JUST when you thought you'd heard it all.
The Jouker has covered a fair share of mad takes in the media about Scotland over the years, but what the former editor of The Sun has come out with on GB News might just top the lot.
Kelvin MacKenzie was speaking with Dan Wootton following Nicola Sturgeon’s arrest and release without charge.
Wootton, who continunes to insist on using his best material and refers to the former first minister as “scheming Sturgeon”, asked why the mainstream media was more focused on Boris Johnson than Sturgeon.
Is there anyone in Scotland who hasn't been arrested over the missing £600k? pic.twitter.com/MlsEE5680s
— Kelvin MacKenzie (@kelvmackenzie) June 13, 2023
MacKenzie replied: “Let’s be honest, the mainstream media operates from London. Scotland, and I’m sorry to say this to your Scottish viewers and I’m sure you’ve got some, is a long way away.
“The machinations of Scotland with a dominant party like the SNP and with a dominant personality like Sturgeon I quite understand in a funny way.
“It doesn’t say much for Scottish journalists because they’re the people that should have been all over this all the time.
“Why weren’t they trying to figure out where the £600,000 went? And the other issue I have is, this investigation has now been going on for two years.
“Everybody and their wife has been arrested, there can’t be anybody in Scotland who hasn’t been arrested in relation to this.”
In this instance, "everybody and their wife" is a grand total of three people - Peter Murrell, Colin Beattie and Sturgeon – and all of them were released without charge.
MacKenzie continued: “Why has nobody been actually charged? Imagine what £600,000 means in Scotland. That’s a lot of potatoes."
MacKenzie seemed particularly proud of that one, and managed to provoke laughter from some in the GB News studio.
The London media just can't help present Scotland like some far-away, underdeveloped land.
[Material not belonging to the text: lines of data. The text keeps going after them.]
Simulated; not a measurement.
{"formula": "MnCo2", "space_group": "Cmcm", "property": "magnetic ground state among collinear orders", "method": {"name": "r²SCAN", "program": "dft", "known_error": "On metals of V to Ni other than oxides and halides in our tests, it told rightly whether a magnet has a net moment or is an antiferromagnet in 82 of 96, made strong magnets' net moments 14% too large on average, and gave moments to 13 of 22 that have no magnetic order. Its competing phases and elements may have used any of our builds. Put on one zero, their energies agreed within 0.13 meV per atom in nine of ten, but about one magnetic run in fifty ended in another state."}, "notes": ["The moments are spins alone, and a site's is that within a sphere whose radius is about 0.4 of its atom's shortest bond.", "A label such as Co1 counts that element's sites, in the structure's order.", "Moments that are too large can reverse the polarisation's sign, as they do in iron.", "r²SCAN puts the magnetic metals Cr, Fe and Co too low in energy beside many of their compounds, so one that has been made can seem unstable, most of all where that element is among its competing phases.", "In our tests r²SCAN made most magnetic metals' net moments too large, a few by over half. A weak moment can be several times too large, and even a large one may not be real.", "r²SCAN's large moments on Mn made several metals' volumes over 5% too large in our tests."], "caution": "Some of these results are doubtful; see the notes after them.", "structure": {"cell": {"a": 2.849, "b": 12.211, "c": 4.041}, "sites": [["Mn", "4c", 0, 0.0811, 0.25], ["Co", "4c", 0, 0.4108, 0.25], ["Co", "4c", 0, 0.7544, 0.25]], "relaxed_in": "r²SCAN", "starting_structure": "a calculated one from the Alexandria database"}, "values": {"magnetic_order": "ferromagnetic", "kind_of_order_is_decided_in_this_method": true, "net_moment_μB_per_formula_unit": 7.04, "magnetisation_T": 2.33, "site_moments_μB": {"Mn": 3.36, "Co1": 1.85, "Co2": 2.09}, "spin_polarisation_at_fermi_level_percent": -34, "list_of_orders": [{"order": "parallel spins", "energy_meV_per_magnetic_atom": 0}, {"order": "spins opposed in none of the Co1–Co2 pairs at 2.38 Å, none of the Co1–Mn pairs at 2.47 Å, none of the Co2–Co2 pairs at 2.47 Å, all of the Co1–Mn pairs at 2.52 Å and none of the Co2–Mn pairs at 2.55 Å", "energy_meV_per_magnetic_atom": 118}, {"order": "spins opposed in none of the Co1–Co2 pairs at 2.38 Å, half of the Co1–Mn pairs at 2.47 Å, half of the Co2–Co2 pairs at 2.47 Å, none of the Co1–Mn pairs at 2.52 Å and none of the Co2–Mn pairs at 2.55 Å", "energy_meV_per_magnetic_atom": 190}, {"order": "spins opposed in all of the Co1–Co2 pairs at 2.38 Å, none of the Co1–Mn pairs at 2.47 Å, none of the Co2–Co2 pairs at 2.47 Å, none of the Co1–Mn pairs at 2.52 Å and all of the Co2–Mn pairs at 2.55 Å", "energy_meV_per_magnetic_atom": 244}]}, "ground_state": {"method": "r²SCAN", "program": "dft", "energy_above_hull_meV_per_atom": 16}, "notes_on_the_results": {"notes": ["By their coarse meshes of k-points, the list's energies can be several meV off.", "The polarisation is averaged over about 0.1 eV, and is negative since it favours the minority spin.", "The crystal's relaxation moved far from the starting structure.", "The crystal lies 16 meV per atom above another structure of this formula, one from our own calculations in space group Cmmm.", "This is the lowest state found from 39 collinear starts. The list's distances and energies, per Mn or Co atom, are from rougher runs with fewer k-points, on the structure relaxed from parallel spins. With the two compared states relaxed and with the full k-points, the best other state lies 110 meV per Mn or Co atom higher. The list leaves out further states, from +196 up."]}}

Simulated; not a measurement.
{"formula": "CsLiPuBr5", "space_group": "C2/c", "property": "band gap", "method": {"name": "HSE06, without phonons or spin–orbit coupling", "program": "dft", "known_error": "We have no test on such magnets, and in our tests on four magnetic dioxides of actinides HSE06 missed the measured gap by 0.3 eV on average."}, "notes": ["The least direct gap is taken within one spin.", "Spin–orbit coupling, which is left out, splits a partly filled f shell, and may change this gap markedly.", "Coordinates of k are in the reciprocal axes of the conventional cell.", "The remaining notes are on the crystal's structure and ground state.", "A partly filled 5f shell has several states in r²SCAN, and a calculation can end in one that is up to 0.1 eV per atom above the lowest, with another gap and another ranking of the magnetic orders.", "r²SCAN puts the filled 5f levels of plutonium too high and the empty ones too low, so the real gap may be much wider than r²SCAN's, as it was by 1.5 to 2 eV in our tests of three dioxides.", "r²SCAN+rVV10 can choose the wrong magnetic order, or give one to a crystal that really has none."], "caution": "The crystal's structure or ground state is in some doubt; see the notes after the results.", "values": {"band_gap_eV": 3.3, "gap_type": "indirect", "valence_top_at": "Γ", "conduction_bottom_at": "zone-boundary point k = (0, 1, 0)", "least_direct_gap_eV": 3.34, "least_direct_gap_at": "Γ", "band_gap_with_spin_orbit_eV": null}, "structure": {"cell": {"a": 9.26, "b": 12.861, "c": 10.528, "beta": 109.89}, "sites": [["Cs", "4e", 0, 0.3581, 0.25], ["Li", "4e", 0, 0.6904, 0.25], ["Pu", "4a", 0, 0, 0], ["Br", "4e", 0, 0.0867, 0.25], ["Br", "8f", 0.1075, 0.2024, 0.6035], ["Br", "8f", 0.193, 0.4218, 0.9396]], "relaxed_in": "r²SCAN+rVV10", "starting_structure": "a calculated one from the Alexandria database"}, "ground_state": {"method": "r²SCAN+rVV10", "program": "dft", "energy_above_hull_meV_per_atom": 61, "band_gap_eV": 0.94, "band_gap_with_spin_orbit_eV": 0.72, "magnetic_order": "ferromagnetic", "kind_of_order_is_decided_in_this_method": false}, "notes_on_the_results": {"notes": ["Both edges belong to the majority spin.", "HSE06 with spin–orbit coupling isn't set up here for magnets. The change that the coupling makes in r²SCAN+rVV10 would leave a gap of 3.07 eV, but what it does to this partly filled shell there needn't hold in HSE06.", "The remaining notes are on the crystal's structure and ground state.", "The ground state's moments on plutonium are the spins alone, without the orbital moments that spin–orbit coupling brings. The real moments on plutonium, and their order, may be quite different, or they may vanish.", "The magnetic order is undecided, since the lowest states are too close to rank with confidence."]}, "run_times": {"this_property": ["HSE06 single point with band energies, 2 runs (16 atoms, 18 k-points, bands at 4 k-points, spin-polarised): 4.9 to 11 min each on 32 vCPUs.", "PBEsol+U single point, 2 runs (16 atoms, 9 k-points, spin-polarised): 21 to 64 s each on 4 vCPUs (Intel Xeon).", "PBEsol+U search for the lowest filling of the orbitals (16 atoms, 9 k-points, spin-polarised, light settings): 1.9 min on 4 vCPUs (Intel Xeon).", "Together these used 8.7 vCPU-hours."]}}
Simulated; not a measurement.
{"formula": "LiBiF6", "space_group": "R-3", "property": "band gap", "method": {"name": "HSE06, without phonons or spin–orbit coupling, but for the values that name the coupling", "program": "dft", "known_error": "In our tests on ten ionic halides to which it gave 4 to 6 eV, HSE06 was 1.1 to 2.6 eV narrower than the measured band gap."}, "notes": ["HSE06's band edges were sought on its k-mesh, at points where the ground state's bands lie at or near their edges, and where its own levels pointed to a narrower gap. So a place that symmetry doesn't fix is usually taken from those bands, and is only rough.", "The change that spin–orbit coupling makes to the gap is from HSE06 made self-consistent with it.", "Coordinates of k are in the reciprocal axes of the conventional cell."], "values": {"band_gap_eV": 5.17, "gap_type": "indirect", "valence_top_at": "near k = (0.25, −0.09, 0.29)", "conduction_bottom_at": "Γ", "least_direct_gap_eV": 5.22, "least_direct_gap_at": "Γ", "band_gap_with_spin_orbit_eV": 5.2, "least_direct_gap_with_spin_orbit_eV": 5.25}, "structure": {"cell": {"a": 5.113, "c": 14.006}, "sites": [["Li", "3a", 0, 0, 0], ["Bi", "3b", 0, 0, 0.5], ["F", "18f", 0.0001, 0.3627, 0.7505]], "relaxed_in": "r²SCAN", "starting_structure": "a calculated one from the Materials Project"}, "ground_state": {"method": "r²SCAN", "program": "dft", "energy_above_hull_meV_per_atom": 0, "band_gap_eV": 3.73, "band_gap_with_spin_orbit_eV": 3.77, "magnetic_order": "none"}, "run_times": {"this_property": ["HSE06 single point with band energies, 2 runs (8 atoms, bands at 1 k-point): 8 s (4×4×4 k-mesh) and 8 s (50 k-points) on 16 vCPUs (AMD EPYC).", "HSE06+SOC single point with band energies (8 atoms, 50 k-points, bands at 1 k-point): 28 s on 16 vCPUs (AMD EPYC).", "Together these used 12 vCPU-minutes."]}}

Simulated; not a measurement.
{"formula": "PdBr3", "space_group": "C2/c", "property": "electric field gradients and quadrupole couplings", "method": {"name": "r²SCAN+rVV10", "program": "dft", "known_error": "In our tests on 74 crystals, 83 quadrupole couplings of various elements lay typically 10% from the measured ones, and within 25% four times in five, though small ones can be far off."}, "notes": ["The gradients are for atoms at rest. Vzz is the tensor's principal value of largest size. A coupling is the size of eQVzz/h, for the isotope's tabulated quadrupole moment Q (Stone, IAEA, INDC(NDS)-0833, 2021). A site's number counts its element's sites in the structure's order."], "caution": "Some of these results are doubtful; see the notes after them.", "structure": {"cell": {"a": 6.276, "b": 11.047, "c": 12.227, "beta": 100.75}, "sites": [["Pd", "4c", 0.25, 0.25, 0], ["Pd", "4e", 0, 0.5885, 0.25], ["Br", "8f", 0.1111, 0.2484, 0.6203], ["Br", "8f", 0.1312, 0.4287, 0.1367], ["Br", "8f", 0.1417, 0.0929, 0.1227]], "relaxed_in": "r²SCAN+rVV10", "starting_structure": "a guess, made by putting other elements into another crystal's structure, and relaxing or resizing it with learned potentials"}, "values": {"sites": {"Pd1": {"Vzz_1e21_V_per_m2": null}, "Pd2": {"Vzz_1e21_V_per_m2": null}, "Br1": {"Vzz_1e21_V_per_m2": -44.6, "asymmetry": 0.3, "Vzz_axis": "at 90° to its shortest bond (to Pd)", "isotope": "79Br", "quadrupole_coupling_size_MHz": 333, "highest_NQR_line_MHz": 169}, "Br2": {"Vzz_1e21_V_per_m2": 73.5, "asymmetry": 0.08, "Vzz_axis": "towards a neighbouring Pd", "isotope": "79Br", "quadrupole_coupling_size_MHz": 549, "highest_NQR_line_MHz": 275}, "Br3": {"Vzz_1e21_V_per_m2": -47.9, "asymmetry": 0.21, "Vzz_axis": "at 90° to its shortest bond (to Pd)", "isotope": "79Br", "quadrupole_coupling_size_MHz": 357, "highest_NQR_line_MHz": 180}}}, "ground_state": {"method": "r²SCAN+rVV10", "program": "dft", "energy_above_hull_meV_per_atom": 0, "magnetic_order": "none"}, "notes_on_the_results": {"notes": ["In 10²¹ V/m², Vzz comes out as −10.9 (asymmetry 0.13) at Pd1 and +3.53 (asymmetry 0.21) at Pd2. That isn't given as a value, since it's what is left of large parts that cancel, on which our codes have disagreed.", "By Löwdin's projections, Br1's p orbital along the axis of Vzz holds 1.96 electrons, and the two across it 1.62 each on average; Br2's p orbital along the axis of Vzz holds 1.38 electrons, and the two across it 1.96 each on average; Br3's p orbital along the axis of Vzz holds 1.97 electrons, and the two across it 1.59 each on average. These counts move charge from anions to cations, so they compare only between sites with like neighbours, and to about 0.03 electron. In our tests such counts followed large changes of a gradient, but not always those of about 10%.", "The remaining notes are on the crystal's structure and ground state.", "In r²SCAN+rVV10, a gap as narrow as this crystal's is often half the real one, or less."]}, "run_times": {"this_property": ["r²SCAN+rVV10 single point with electric field gradients (16 atoms, 108 k-points): 13 s on 16 vCPUs (Intel Xeon).", "r²SCAN+rVV10 single point (16 atoms, 108 k-points): 18 s on 16 vCPUs (Intel Xeon).", "Together these used 8.3 vCPU-minutes."]}}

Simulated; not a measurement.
{"formula": "Sr2NH", "space_group": "Fd-3m", "property": "electric field gradients and quadrupole couplings", "method": {"name": "r²SCAN", "program": "dft", "known_error": "In our tests on 74 crystals, 83 quadrupole couplings of various elements lay typically 10% from the measured ones, and within 25% four times in five, though small ones can be far off."}, "notes": ["The gradients are for atoms at rest. Vzz is the tensor's principal value of largest size. A coupling is the size of eQVzz/h, for the isotope's tabulated quadrupole moment Q (Stone, IAEA, INDC(NDS)-0833, 2021).", "Our tests had no ²H, and no ¹⁴N in a molecule. Where water or a CH₃, NH₃ or NH₄ group turns, a measured coupling is an average, and can be far smaller.", "The remaining notes are on the crystal's structure and ground state.", "The gap in r²SCAN is typically 20 to 30% too narrow, by our tests."], "values": {"sites": {"Sr": {"Vzz_1e21_V_per_m2": 5.69, "asymmetry": 0.0, "isotope": "87Sr", "quadrupole_coupling_size_MHz": 42.0, "highest_NQR_line_MHz": 7.0}, "N": {"Vzz_1e21_V_per_m2": -0.7, "asymmetry": 0.0, "Vzz_axis": "along ⟨111⟩", "isotope": "14N", "quadrupole_coupling_size_MHz": 0.346, "highest_NQR_line_MHz": 0.26}, "H": {"Vzz_1e21_V_per_m2": -0.015, "asymmetry": 0.0, "isotope": "2H", "quadrupole_coupling_size_MHz": 0.001, "highest_NQR_line_MHz": 0.0008}}}, "structure": {"origin_choice": 2, "cell": {"a": 10.798}, "sites": [["Sr", "32e", 0.2391, 0.2391, 0.2391], ["N", "16c", 0, 0, 0], ["H", "16d", 0.5, 0.5, 0.5]], "relaxed_in": "r²SCAN", "starting_structure": "a calculated one from the Open Quantum Materials Database"}, "ground_state": {"method": "r²SCAN", "program": "dft", "energy_above_hull_meV_per_atom": 0, "magnetic_order": "none"}, "notes_on_the_results": {"notes": ["Among the atoms of N, Vzz lies along 4 different directions.", "By Löwdin's projections, N's p orbital along the axis of Vzz holds 1.41 electrons, and the two across it 1.40 each on average. These counts move charge from anions to cations, so they compare only between sites with like neighbours, and to about 0.03 electron. In our tests an imbalance of under 0.2 electron followed the gradient poorly."]}, "run_times": {"this_property": ["r²SCAN single point with electric field gradients (16 atoms, 5×5×5 k-mesh): 10 s on 4 vCPUs (Intel Xeon).", "r²SCAN single point (16 atoms, 5×5×5 k-mesh): 15 s on 4 vCPUs (Intel Xeon).", "Together these used 1.7 vCPU-minutes."]}}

And they wonder why we might want our independence.
Don't forget, it's just a few months since a leading financial journalist coined the phrase TABIS - “things are better in Scotland” - due to Holyrood’s use of devolved powers over tax and benefits.
MacKenzie wasn't done quite yet though as his bizarre answer continued with yet another suggestion - calling for England-based cops to be brought in.
“The police should raise their game or they should get in Scotland Yard. Right, Scotland Yard. Get them in and somebody will be charged within half an hour.”
The absolute irony of this segment starting with the pair complaining about a supposed lack of coverage of the SNP and Scotland. This scene demonstrates exactly why we we could do with a lot fewer London-based "journalists" analysing politics north of the Border.